A former employee has sued Family First Life and parent company Integrity Marketing Group for sexual harassment, fostering a hostile work environment and unlawful retaliation.

In her January 18th filed New Jersey Complaint, Tiffany Tranghese describes herself as “an attractive female in her early 30s”.

Tranghese (right) claims she started working for Family First Life as Director of Recruitment in May 2023.

[Tranghese’s] role was fully remote, except for an occasional visit to Family First’s office located in East Hanover, New Jersey approximately two times a month.

At a Family First Life training event held during Tranghese’s first week of work, she claims she was “directed to use her personal Instagram account for job recruiting purposes.”

[Tranghese] did not want strangers to have access to her personal life and information about her young son, so she created another personal Instagram page to use for work.

I don’t really know how to categorize Tranghese’s documented experiences at Family First Life, so I’ll just quote them as presented in her Complaint.

Family First Life “reprimanded” Tranghese for being single

In approximately June of 2023, Plaintiff attended a sales conference and was approached by an agent who asked if she was married.

Plaintiff honestly responded that she was not married. To her surprise, Plaintiff was subsequently reprimanded by her supervisor, Marc Meade, who informed her that since the agent was married her response could have made the agent feel uncomfortable.

Plaintiff’s own discomfort was completely ignored, and it was never acknowledged that the agent asked Plaintiff about her marital status in the first place.

Family First Life syndicated religious content on Tranghese’s personal social media accounts

During Plaintiff’s employment, Mr. Meade would post religious content to his personal social media account and tag Plaintiff’s personal Instagram account, making Marc’s religious posts visible on Plaintiff’s own page and appearing as if she also endorsed this religious content.

This made Plaintiff extremely uncomfortable. Plaintiff had to make the difficult decision to block her own boss.

Recruiting for Family First Life resulted in “unwanted sexual messages”

Plaintiff proceeded to use the second personal Instagram page for recruiting purposes.

As part of her recruiting efforts, she had to reach out to people she did not personally know, including men.

She began receiving sexual messages from men that were unwanted and made her very uncomfortable and Plaintiff eventually deleted the account.

Family First dismissed Tranghese’s concerns or otherwise ignored her reports

Plaintiff informed Defendants about the sexual harassment. Plaintiff requested that she be able to use business social media accounts to perform her work, such as LinkedIn Recruiter, which would clearly identify that Plaintiff was a recruiter reaching out for business purposes.
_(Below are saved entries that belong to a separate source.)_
DFT results

BiSb3S4Te2, sheet
functional: r²SCAN
theoretical band gap Eg: 1.2 eV

IrCoAl2, (110) film, about 8 Å thick, with Pt for the outermost Al
functional: PBE
theoretical band gap Eg: 0.0 eV

ordered SnS₁.₇₅Se₀.₂₅ in Pm, monoclinic, 2D sheet, 2 ML
functional: HSE06
theoretical band gap Eg: 2.0 eV

Hf3C2N in Immm, (001) surface, 14.6 Å film
functional: PBE
theoretical band gap Eg: 0.0 eV

CrB-type NiB, (100) surface, 8.7 Å slab
functional: BLYP
theoretical band gap Eg: 0.0 eV
expt.: bulk NiB (Cmcm): band gap 0 eV (metallic, no gap)

sodium strontium bismuth oxide NaSr₃BiO₆ in R3̄c, rhombohedral
functional: B3LYP
theoretical band gap Eg: 3.6 eV

ordered InP₀.₅As₀.₅ in Cm, monoclinic
functional: B3LYP
theoretical band gap Eg: 1.0 eV

α-quartz SiO₂
functional: GW (G₀W₀@PBE)
theoretical band gap Eg: 8.8 eV
expt.: band gap 9.0 eV (quartz, approximate)

ordered AlAs₀.₅P₀.₅ in P3m1, trigonal, (112̄0) surface, 5.9 Å slab
functional: LDA
theoretical band gap Eg: 1.0 eV

TiO2-II in Pbcn, (100) surface, 4.5 Å film
functional: HSEsol
theoretical band gap Eg: 4.6 eV
expt.: TiO2 (Pbcn): band gap 3.18 eV (powder, nanostructure, valence-loss EELS and UV-VIS diffuse reflectance)

indium chloride InCl in Cmcm, orthorhombic
functional: r²SCAN
theoretical band gap Eg: 1.4 eV

L12 Fe3Ni in Pm-3m
functional: vdW-DF
theoretical band gap Eg: 0.0 eV

TaNbP2 in Pmm2
functional: LAK
theoretical band gap Eg: 0.0 eV

Mo-Fe-Pt compound MoFePt₂ in P4/mmm, tetragonal, (110) surface, 7.7 Å slab
functional: PBEsol
theoretical band gap Eg: 0.0 eV

magnesium zinc sulfide MgZn₂S₃ in Cm, monoclinic, (010) surface, 5.7 Å slab
functional: HSE06@PBE
theoretical band gap Eg: 3.8 eV

CaCu2O2 in I41/amd
functional: PBE+U
theoretical band gap Eg: 2.0 eV

Al-Cu compound AlCu in R3̄m, rhombohedral, (112̄0) surface, 6.9 Å slab
functional: PBEsol
theoretical band gap Eg: 0.0 eV
expt.: bulk AlCu (C2/m): band gap 0 eV (metallic, no gap)

LaRu3SiGe in P63/mmc
functional: r²SCAN
theoretical band gap Eg: 0.0 eV

silver copper sulfide AgCuS₂ in P2₁/c, monoclinic, (010) surface, 4.8 Å slab
functional: PBE
theoretical band gap Eg: 0.0 eV

Si₂CGe in R3m, rhombohedral, (112̄0) surface, 6.6 Å slab
functional: PBE
theoretical band gap Eg: 0.0 eV

Zn₄SnGeSi₂N₈ in P1, triclinic
functional: HSE06@PBE
theoretical band gap Eg: 3.3 eV

Bi₂SbAsSeTe₅ in Pm, monoclinic
functional: PBEsol+D3
remark: doubtful: the gap is so narrow that the bands may be crossed or inverted
theoretical band gap Eg: 0.1 eV

ordered Si₀.₅Ge₀.₅ in Pmma, orthorhombic, (001) surface, film thickness: 11.1 Å, termination: H
functional: LDA
theoretical band gap Eg: 1.0 eV
expt.: Si0.5Ge0.5 (alloy, amorphous): optical gap 1.45 eV (film, hydrogenated a-Si,Ge:H, about 50 at.% Ge, glow discharge, Tauc plot)

ordered In₀.₇₅Al₀.₂₅P in P3m1, trigonal, (112̄0) surface, 10.2 Å slab
functional: HSE06@PBE
theoretical band gap Eg: 2.2 eV
expt.: In0.75Al0.25P (alloy, P63mc): band gap 2.05 eV (nanostructure, 300 K, cathodoluminescence)

silver aluminum indium chloride Ag₂AlInCl₈ in P1̄, triclinic
functional: LDA
theoretical band gap Eg: 1.6 eV

ordered Mg₀.₂₅Zn₀.₇₅O in Cm, monoclinic
functional: PBE0@PBE
theoretical band gap Eg: 3.9 eV
expt.: Mg0.25Zn0.75O (alloy, P63mc): band gap 3.83 eV (film, optical absorption)

Ga₂NP in R3m, rhombohedral
functional: PBE
theoretical band gap Eg: 0.0 eV

HfSiO₄ in F4̄3m, cubic
functional: PBE0@PBE
theoretical band gap Eg: 7.2 eV
expt.: HfSiO4 (amorphous): band gap 6.0 eV

BiSbSeTe2 in C2/m, sheet, 2 layers
functional: PBE
theoretical band gap Eg: 0.4 eV

ordered Mg₀.₅Zn₀.₅O in P6̄m2, hexagonal, (112̄0) surface, 3.5 Å slab
functional: PBEsol
theoretical band gap Eg: 1.6 eV
expt.: Mg0.5Zn0.5O (alloy, P63mc): band gap 4.5 eV (film)

BaCa2As2 in Cmc21, (100) surface, 4.6 Å film
functional: HSE06@PBE
theoretical band gap Eg: 1.3 eV

cubic CdTe in F4̄3m, cubic, (110) surface, 4.6 Å slab
functional: PBE
theoretical band gap Eg: 2.0 eV
expt.: bulk CdTe (zincblende, F-43m): band gap 1.4 eV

LAK gives Ca2FeIr4Ge3 in P-4m2 (remark: doubtful: it includes the strain energy of another functional's geometry) an E_form of -0.63 eV per atom.
MS-PBEl gives HfTi5C4 in P3m1 (remark: doubtful: it includes the strain energy of another functional's geometry) an E_form of -0.73 eV per atom.
r²SCAN predicts that Zn8S3Se4Te in P4/mmm has an E_form of -0.51 eV per atom.
PBEsol gives Cd5Hg2STe6 in Cm an E_form of -0.31 eV per atom.
PBEsol predicts that NbNi3 in Pmmn has an E_form of -0.33 eV per atom. Experimentally, NbNi3 (Pmmn) has a formation enthalpy of -130 kJ/mol (give or take 0.049, by calorimetry).
PBEsol predicts that Ni3PdPt4Sn4 in Cm has an E_form of -0.31 eV per atom.
SevenNet-0 (machine-learned potential) predicts that TaNiGe in P-62m has an E_form of -0.41 eV per atom.
r²SCAN gives ScZn2Ga in Cmcm an E_form of -0.44 eV per atom.
r2SCAN+D3(BJ) gives MgZnBi4Se8 in R3m (remark: doubtful: it includes the strain energy of another functional's geometry) an E_form of -0.52 eV per atom.
LDA gives Mg4SSe2Te in Ama2 an E_form of -1.20 eV per atom.
TPSS predicts that Ga2Al2NP3 in Cm (remark: doubtful: it includes the strain energy of another functional's geometry) has an E_form of -0.53 eV per atom.
SCAN+rVV10 predicts that MgCd2SSe2 in Imm2 (remark: doubtful: it includes the strain energy of another functional's geometry) has an E_form of -0.98 eV per atom.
Computed values

Cu2GaNi5 [I4/mmm, no. 139], neutral point defect V_Ni (next to 4 Ga and 8 Ni), 32 atoms per supercell, pure elements as reference by N12 (remark: doubtful: it includes the strain energy of another functional's geometry) → formation enthalpy 1.5 eV
C2SbSiTi4 [P-6m2, no. 187], neutral point defect Sb_Ti (site 1 of 2), 32 atoms per supercell, pure elements as reference by PET-OMAD-S (machine-learned potential) → formation enthalpy 5.2 eV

Defendants insisted that Plaintiff continue to use her personal Instagram account.

Defendants took no other actions to address Plaintiff’s complaint of sexual harassment.

Plaintiff continued to insist that she should not have to tolerate sexual harassment and that she could perform her job duties on social media by using a professional business account and that this was a reasonable request to try as it would likely eliminate, or dramatically reduce, the sexually harassing messages she received.

In September 2023 Family First Life is alleged to have modified Tranghese’s employment contract, requiring her to attend their office six days per month.

Tranghese claims she agreed to the change “because she could not afford to lose the income from this job.”

On September 13, 2023, Plaintiff attended a meeting with Mr. Meade and Catherine Padia [sic], the Human Resources Business Partner. Ms. Padia was extremely condescending to Plaintiff and confrontational.

Ms. Padia repeatedly insisted that Plaintiff had to come to the office six days per month despite the fact that Plaintiff had already agreed to do so and informed Ms. Padia of this several times during the meeting.

Ms. Padia also insisted that Plaintiff had to use her personal social media for recruiting purposes.

Plaintiff again reiterated that she would use social media to recruit but that she was simply requesting that the accounts used be business accounts and not personal pages due to the sexual harassment she had received.

Ms. Padia stated that the company could not prevent sexual harassment from men, that using Plaintiff’s personal social media account was a job requirement and that no “concessions” would be granted on this point.

Ms. Padia then proceeded to terminate Plaintiff’s employment.

Tranghese claims Family First Life firing her was “unlawful”.

As a result of Defendants’ unlawful actions, Plaintiff has suffered damages including but not limited to lost past and future income, compensation, and benefits.

As a result of Defendants’ unlawful actions, Plaintiff experienced physical sickness including but not limited to headaches, stomach pains, and trouble sleeping, as well as emotional distress.

Defendants’ actions and inaction were particularly egregious and sufficient to warrant punitive damages in addition to all other damages available to Plaintiff.

Counts of action cited in Tranghese’s Compliant include sexual harassment and hostile work environment and retaliation. Both counts are brought under New Jersey’s Law Against Discrimination.

Relief sought by Tranghese includes owed pay including benefits, compensatory damages, punitive damages, pre- and post-judgment interest and legal costs.

Family First Life filed its answer to Trenghese’s Complaint on March 18th.

An Initial Conference was held on May 9th. Another telephonic conference is scheduled for October 8th.